• _Passage shown_
The Red Sea, a key shipping route, is becoming an arena of confrontation between Israel and Iran, with Sudan and Eritrea key targets by both sides in a strategic contest that’s likely to intensify in the months ahead,” began the article.

Anyone, who has seen map of the Middle East will know that it’s land-locked Israel which needs Red Sea for its import/export activities. Iran, contrary to that, has several land routes through Afghanistan, Pakistan and Iraq to handle such activities. However, Iran does need a strong navy presence in the Persian Gulf especially its national interests in the Strait of Harmuz. It also needs a powerful navy to help its friendly states in the region (Syria, Sudan, Lebanon and Gaza) in stopping the Zionist entity from exploiting their oil and water resorces discovered under the waters of the Eastern Mediterranean Sea, which connects the coasts of Lebanon, Gaza, Cyprus and Israel.

Islamist government in Khartoum has long developed close relation with Tehran to counter Israeli aggression. Eritrea, a Muslim-majority country, strategically located on the Horn of Africa, has a long history of Israeli military involvement during its decades-long occupation by the Christian-ruled Ethiopia. Former Ethopian King Haile Selassie’s 3100-strong ‘Emergency Police’ was trained and armed by the Israeli forces and Mossad. The King had allowed Israel to build its second largest naval base outside Israel at Eritrea’s Dahlak’s Island on the shore of the Red Sea. Israel has used this base for conducting intelligence-gathering operations and bullying African states.

Israel intends to station some of its German supplied four nuclear submarine  at this base in Eritrea. Eritrea received its independence from Christian-ruled Ethiopia in 1991 after a long bloody resistance. As the result, Ethiopia lost its two ports Massawa and Assab on the Red Sea. The other ports on the Red Sea, are Suez and Al Qusayr in Egypt, Port Sudan and Sawakin in Sudan, Jeddah in Saudi Arabia, and Al Hudaydah and Mocha (Al Mukha) in Yemen.

Eritrea (popl. 3.5 million) a former Ottoman territory, was occupied by Italy after WW I. In 1952, United Nations gave Eritrea to Ethiopia as a ‘gift’. Anyone holding Eritrea controlled the southern entrance to the Red Sea, and thus all traffic between the Mediterranean and the Indian Ocean. Moreover, Eritrea provides a port opening onto the sea for Ethiopia (popl. 85 million – 50% Christians, 50% Muslims).

Theodor Herzl chaired the first conference of World Zionist Congress in Basel (Switzerland) on August 29, 1897. The main agenda of the conference was to campaign for the establishment of Eretz-Israel (Greater Israel) in Ottoman Palestine by applying every mean to populate Palestine with European Jews. The leaders of the Zionist organization, even then, had realized the strategic importance of the Red Sea (which leads to Suez Cannal, Mediterranean and Dead Sea) being the only Sea route open to their land-locked Eretz-Israel dream. The proposed map of Eretz-Israel which was presented by Theodor Herzl (d. 1904), wrote in his Diaries, vol. II, page 711: “The area of Jewish State stretches from the Brook of Egypt to the Euphrate”. This map of future Eretz Israel inscribed on Israel’s 10-agora coin, showing the Zionist entity stretching from “the Mediterranean to Mesopotamia and from Red Sea to Euphrate and upto Medinnah in Saudi Arabia.”.

• _What you should do_
Use the text on the Red Sea to answer these short questions.
(a) Which two ports on the Red Sea does it say Ethiopia lost?
(b) Which two ports does it list in Yemen?
(c) In which city and on what date did the conference chaired by Theodor Herzl take place?

• _Recorded data_
## Sm2SiO5(21-2) surface (space group P21/c), from the bulk band edges
ML-r²SCAN results
remark: 4f levels left out
ionization potential (IP): 6.71 eV

## lithium aluminum iron oxide LiAl2Fe5O10 (space group Pnnm), (010) face, from the bulk band edges
ML-r²SCAN+U results
ionization potential (IP): 5.11 eV

## FrBF4(001) surface (space group Pnma), from the bulk band edges
ML-HSE results
ionization potential (IP): 10.03 eV

## scandium bismuth selenide Sc4Bi2Se9 (space group P21/m), (001) face, from the bulk band edges
ML-HSE results
ionization potential (IP): 5.53 eV

## strontium nickel oxide Sr5NiO6 (space group P1), (011) face, from the bulk band edges
ML-HSE results
ionization potential (IP): 4.28 eV

## strontium yttrium manganese sulfide SrYMnS4 (space group P-1), (10-2) face, from the bulk band edges
ML-HSE results
ionization potential (IP): 5.61 eV

## Sr2TeO4 (space group C2/m), (201) surface, from the bulk band edges
ML-r²SCAN results
ionization potential (IP): 4.23 eV

## SrSiN2 (space group Cmce), (041) surface, from the bulk band edges
ML-HSE results
ionization potential (IP): 4.28 eV

## magnesium iridium fluoride MgIrF6 (space group R-3), (0001) face, from the bulk band edges
ML-HSE results
ionization potential (IP): 9.80 eV

## calcium technetium sulfide Ca2Tc6S11 (space group R-3c), (10-11) face, from the bulk band edges
ML-HSE results
ionization potential (IP): 5.04 eV

## Be2NiO3 (space group P-3m1), (10-11) surface, from the bulk band edges
ML-r²SCAN results
ionization potential (IP): 5.75 eV

## yttrium gold oxide Y3AuO6 (space group Cmmm), (010) face, from the bulk band edges
ML-HSE results
ionization potential (IP): 7.14 eV

## strontium magnesium nitride SrMg2N2 (space group P-3m1), (0001) face, from the bulk band edges
ML-HSE results
ionization potential (IP): 3.60 eV

## C9H14N2O6(10-1) surface (space group P21), from the bulk band edges
ML-HSE results
ionization potential (IP): 6.81 eV

## ZrSe2S(001) surface (space group P21/m), from the bulk band edges
ML-HSE results
ionization potential (IP): 6.12 eV

## orthorhombic inverse perovskite Sr3SiO(010) surface, from the bulk band edges
ML-r²SCAN results
ionization potential (IP): 1.99 eV

## Sc4Al7GaN12 (space group P-1), (10-2) surface, from the bulk band edges
ML-r²SCAN results
ionization potential (IP): 4.86 eV

## SbAsTe3(31-1) surface (space group C2/m), from the bulk band edges
ML-HSE results
ionization potential (IP): 4.79 eV

## cesium copper sulfide CsCuS2 (space group Cmcm), (100) face, from the bulk band edges
ML-r²SCAN results
ionization potential (IP): 4.23 eV

## gallium aluminum phosphide GaAlP2 (space group I-42d), (110) face, from the bulk band edges
ML-HSE results
ionization potential (IP): 6.00 eV

## potassium yttrium copper selenide K2Y4Cu4Se9 (space group C2/m), (001) face, from the bulk band edges
ML-r²SCAN results
ionization potential (IP): 4.50 eV

## zirconium nitride Zr3N4 (space group I-43d), (100) face, from the bulk band edges
ML-r²SCAN results
ionization potential (IP): 3.48 eV

## C4H16As2N2O8(210) surface (space group P21/c), from the bulk band edges
ML-r²SCAN results
ionization potential (IP): 7.12 eV

## Mn9As2Pt7Se6O7(1-10) surface (space group P-1), from the bulk band edges
ML-HSE results
ionization potential (IP): 5.26 eV

## PtGeSe4(100) surface (space group C2/m), from the bulk band edges
ML-HSE results
ionization potential (IP): 5.84 eV

## InSbO4(112) surface (space group Cmcm), from the bulk band edges
ML-r²SCAN results
ionization potential (IP): 7.77 eV

## GaAsO4 (space group I41/amd), (110) surface, from the bulk band edges
ML-HSE results
ionization potential (IP): 9.83 eV

## nickel vanadium oxide Ni2V2O7 (space group C2/m), (30-2) face, from the bulk band edges
ML-r²SCAN+U results
ionization potential (IP): 7.90 eV

## ZrPbCN4(105) surface (space group P4/mmm), from the bulk band edges
ML-r²SCAN+rVV10 results
ionization potential (IP): 5.07 eV

## Mg2AlBi2SbO9(111) surface (space group Fm-3m), from the bulk band edges
ML-r²SCAN results
ionization potential (IP): 5.86 eV

## magnesium sulfide MgS (space group Fm-3m), (210) face, from the bulk band edges
ML-HSE results
ionization potential (IP): 6.07 eV

## zinc nickel oxide ZnNi2O3 (space group Immm), (010) face, from the bulk band edges
ML-r²SCAN+U results
ionization potential (IP): 5.14 eV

Machine-learning estimates for real and hypothetical materials (not simulated directly)

The (010) surface of SrNi(CN)4·5H2O (space group C2/m) (from the bulk band edges) was studied in ML-hybrid DFT (HSE06), where its ionization energy equals 7.42 eV.
Within ML-DFT (r2SCAN), Sr3Mn3Nb6V6N14 (space group No. 119) is found to have a plasma frequency of 2.31 eV.
CaLaMg2Ni (space group No. 123) was studied in ML-DFT (r2SCAN), where its shear modulus equals 23.3 GPa.
Within ML-r²SCAN+rVV10, tetragonal Cu2CdSnS4 (001)/B3 AlSb (110) (remark: this method failed a lab check) is found to have a work of separation of 0.52 J/m².
The (110) surface of TiO2 (space group P42/mnm) was studied in ML-DFT (r2SCAN), where its ionization energy equals 7.65 eV.
Cmcm CaPtO3(110) on P63mc ZnS(10-10) [4H polytype] was studied in ML-r²SCAN+rVV10 with HSE06 band edges, where its valence offset (film less substrate) equals 0.30 eV.
Within ML-r²SCAN+rVV10, MgCu2-type ScNi2 (100)/CuAu-I-type MnPt (101) (remark: this method failed a lab check) is found to have a work of separation of 3.64 J/m².
The (11-1) surface of MoO2(NO3)2 (space group No. 14) was studied in an ML model of the study of adsorption in HSE06 (starting from r²SCAN+rVV10's structures), where its adsorption energy of CO by HSE06 equals -0.12 eV.
Within ML-DFT (r2SCAN), the V_Ir^0 defect in ZrIrGa (space group No. 216) (Ir-rich limit) is found to have a formation energy of 2.17 eV.
The Pb_Bi defect in Bi3GaO6 (space group No. 148) (growth conditions giving the lowest defect formation energy) was studied in ML-r²SCAN with HSE06 band edges (remark: further charges may be stable), where its formation energy with Fermi level in mid gap equals -0.02 eV.
CaNb9Tl3NiO26 (space group No. 4) was studied in ML-hybrid DFT (HSE06), where its electronic permittivity equals 4.94.
Within ML-r²SCAN+rVV10, Sb and Te on each other's sites in Au2SbTe2 (space group P63/mmc) (charge: 0) is found to have an energy to exchange two nearby atoms of 0.23 eV.
Cr (110) in contact with Ga-terminated Ti2GaC (0001) (211 MAX structure) was studied in ML-r²SCAN+rVV10 (remark: this method failed a lab check), where its work of separation equals 3.63 J/m².
Within ML-DFT (r2SCAN), BaMg2Sn2As3P2 (space group No. 33) is found to have a static dielectric constant of 14.9.
The Li_Mg defect in MgAu2F8 (space group No. 14) was studied in ML-DD-RSH-CAM (remark: further charges may be stable), where its transition level above valence band (0/-1) equals 2.55 eV.
TeO3 (space group No. 227) was studied in ML-DFT (r2SCAN) (remark: without LO-TO splitting), where its highest zone-center phonon frequency equals 861 cm-1.
GeGa2PoSe3 (space group No. 1) was studied in ML-r²SCAN+rVV10, where its mean electron effective mass equals 0.261 m_e.
Y14Sc2Al21In24Ga3 (space group Pmm2) was studied in ML-DFT (r2SCAN), where its shear modulus equals 41.0 GPa.
Within ML-r²SCAN and r²SCAN+rVV10, Cd4Se3Te (space group No. 31) is found to have an electronic permittivity of 6.67.
The (001) surface of LaNb7Al4O24 (space group No. 11) was studied in ML-RPBE, where its adsorption energy of H by RPBE equals -0.08 eV.
crystalline Hf3MoN4 on amorphous SiO2 was studied in ML-DFT (r2SCAN) (remark: a learned potential made the glass; this method failed a lab check), where its effective work function equals 4.76 eV.
Within ML-r²SCAN+rVV10, the V_In^0 defect in InO (space group No. 164) (In-rich limit) is found to have a formation energy of 5.12 eV.
Within ML-PBEsol+U, MgFe2NiO5 (space group P-62c) (remark: without LO-TO splitting) is found to have a highest zone-center phonon frequency of 679 cm-1.
Within ML-DFT (r2SCAN), a-Co-B-Si (27 at.% B and 21 at.% Si, balance Co) (remark: a learned potential made the glass) is found to have a density of 6.96 g/cm³.
IrAs2 (space group No. 14) was studied in ML-r²SCAN, quasi-harmonic to first order, where its mean linear thermal expansion at 300 K by r2SCAN equals 6.2 10⁻⁶/K.
Within ML-DFT (r2SCAN), the (010) surface of Ca2Y3SiAu3 (space group No. 26) is found to have a work function of 2.99 eV.
Ca4Mn2O7 (space group P-6m2) was studied in ML-DFT (r2SCAN), where its shear modulus equals 63 GPa.
Within ML-DFT (r2SCAN), an isolated Ni impurity in Zr (space group No. 194) is found to have a heat of solution from its element of 0.60 eV.
Within ML-r²SCAN with HSE06 band edges, 6H-SiC (0001) covered by ScGa2 (remark: this method failed a lab check) is found to have an electron barrier of 0.96 eV.
Within ML-DFT (r2SCAN), La6MnAl9Rh2 (space group R-3m) is found to have a predicted band gap of 0.00 eV.
The (001) surface of YNb3O6 (space group No. 1) was studied in ML-DFT (r2SCAN), where its surface energy equals 1.35 J/m2.
Within ML-r²SCAN, quasi-harmonic to first order, SnRaO3 (space group No. 6) is found to have a mean linear thermal expansion at 300 K by r2SCAN of 9.7 10⁻⁶/K.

• _Written solution_
(a) Massawa and Assab
(b) Al Hudaydah and Mocha (Al Mukha)
(c) Basel, on August 29, 1897